§ Passage provided
——————————
Watershed’s summer studio is housed in a spacious old barn. Sixteen thousand square feet of space on two floors supply ample, flexible studios to accommodate functional, sculptural, and experimental work in clay. Numerous kilns, including wood and soda kilns, and a variety of low and high temperature gas and electric kilns, complement the studio’s array of equipment. A hillside of local, glacially formed earthenware clay is free and abundant. A large inventory of raw materials to make clay and glaze is available for purchase. The Facilities Director and staff artists maintain and manage the studio.

Johnny the Studio Cat Making Slabs Led off by the 2004 fundraising efforts of California resident artists Kevin Nierman and John Toki, Watershed began construction of a new concrete and steel kiln shed in 2005. The new 2600 sq ft annex will house all the Center’s new and rebuilt electric, gas, and other atmospheric kilns. With completion of the concrete pad in August 2005, Facilities Director Mark Urbanik and the artists of the summer’s last residency session built a 35 cu ft kiln, the rest of the new gas kilns soon to be housed there! Until completion of Watershed’s multi-phase capital campaign, which will also rebuild and winterize the summer studio barn, winter studios continue to be re-established each September with the annual transformation of the central residence building into a winter work space. The residence building provides a central gathering place and dining room in summer–site of conversation and superb, healthy meals prepared by staff artists–in addition to dorm housing. Separate Maine camp-style cabins, built in 2003, provide double and single housing accommodations with or without private baths (outdoor shower too!) for both summer and winter residents.

The intense focus on ceramic materials, paired with a facility and surrounding landscape of extraordinary size allows opportunity for residents to think expansively, and outside the confines afforded by their own studios."
——————————
According to the text on Watershed's studios and kilns, how large is the new annex that will house the Center's kilns?

§ Provided data
——————————
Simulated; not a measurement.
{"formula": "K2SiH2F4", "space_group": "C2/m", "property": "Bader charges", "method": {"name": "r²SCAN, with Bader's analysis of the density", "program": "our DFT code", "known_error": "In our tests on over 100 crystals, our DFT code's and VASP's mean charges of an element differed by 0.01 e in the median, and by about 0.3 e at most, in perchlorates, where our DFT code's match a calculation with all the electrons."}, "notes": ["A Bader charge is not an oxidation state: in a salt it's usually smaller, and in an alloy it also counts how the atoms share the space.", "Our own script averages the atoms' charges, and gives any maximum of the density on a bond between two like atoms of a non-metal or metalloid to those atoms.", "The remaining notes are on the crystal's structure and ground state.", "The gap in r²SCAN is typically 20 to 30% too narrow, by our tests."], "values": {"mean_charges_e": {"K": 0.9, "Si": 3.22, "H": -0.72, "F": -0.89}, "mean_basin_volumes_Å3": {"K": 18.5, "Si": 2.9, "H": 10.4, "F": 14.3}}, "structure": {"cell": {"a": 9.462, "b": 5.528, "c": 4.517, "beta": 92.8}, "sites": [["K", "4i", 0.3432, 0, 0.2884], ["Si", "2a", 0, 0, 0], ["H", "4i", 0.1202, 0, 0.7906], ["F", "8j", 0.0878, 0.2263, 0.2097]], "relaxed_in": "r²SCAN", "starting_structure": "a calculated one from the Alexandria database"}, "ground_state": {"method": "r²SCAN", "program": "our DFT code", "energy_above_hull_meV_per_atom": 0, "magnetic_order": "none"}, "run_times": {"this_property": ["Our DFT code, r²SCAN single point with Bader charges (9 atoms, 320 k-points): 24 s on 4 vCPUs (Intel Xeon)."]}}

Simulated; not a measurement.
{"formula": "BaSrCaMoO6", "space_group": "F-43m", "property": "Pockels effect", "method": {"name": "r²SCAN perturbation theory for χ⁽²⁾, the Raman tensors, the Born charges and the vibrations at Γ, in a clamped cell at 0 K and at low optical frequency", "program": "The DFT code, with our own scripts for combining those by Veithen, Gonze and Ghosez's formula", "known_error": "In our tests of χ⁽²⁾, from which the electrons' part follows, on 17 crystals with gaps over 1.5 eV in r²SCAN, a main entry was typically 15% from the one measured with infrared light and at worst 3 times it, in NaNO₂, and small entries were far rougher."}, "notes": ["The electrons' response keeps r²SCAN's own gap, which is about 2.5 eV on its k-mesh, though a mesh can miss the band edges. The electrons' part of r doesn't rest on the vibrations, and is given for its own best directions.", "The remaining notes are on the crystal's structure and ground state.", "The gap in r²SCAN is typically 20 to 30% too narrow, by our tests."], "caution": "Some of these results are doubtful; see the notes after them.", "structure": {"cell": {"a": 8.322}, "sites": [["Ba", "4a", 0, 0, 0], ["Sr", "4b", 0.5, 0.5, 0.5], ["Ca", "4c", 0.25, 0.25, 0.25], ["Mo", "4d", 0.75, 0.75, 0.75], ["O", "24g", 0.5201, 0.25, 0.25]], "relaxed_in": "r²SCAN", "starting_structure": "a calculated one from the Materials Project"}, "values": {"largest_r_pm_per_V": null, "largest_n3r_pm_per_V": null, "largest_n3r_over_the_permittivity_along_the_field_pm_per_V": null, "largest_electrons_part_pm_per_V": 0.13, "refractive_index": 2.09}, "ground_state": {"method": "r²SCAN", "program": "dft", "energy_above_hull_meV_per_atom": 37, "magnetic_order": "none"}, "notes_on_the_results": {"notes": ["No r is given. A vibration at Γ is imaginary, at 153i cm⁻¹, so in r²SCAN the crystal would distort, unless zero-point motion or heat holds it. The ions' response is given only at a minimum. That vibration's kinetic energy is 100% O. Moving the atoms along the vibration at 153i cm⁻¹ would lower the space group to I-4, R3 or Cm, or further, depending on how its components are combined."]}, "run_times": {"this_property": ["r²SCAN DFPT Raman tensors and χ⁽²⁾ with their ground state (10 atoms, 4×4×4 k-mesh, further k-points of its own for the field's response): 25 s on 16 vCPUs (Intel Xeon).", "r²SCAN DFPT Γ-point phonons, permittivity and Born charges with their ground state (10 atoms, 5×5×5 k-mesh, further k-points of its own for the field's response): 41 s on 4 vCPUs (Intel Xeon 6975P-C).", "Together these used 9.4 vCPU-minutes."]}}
——————————
§ Exercise solution
2600 sq ft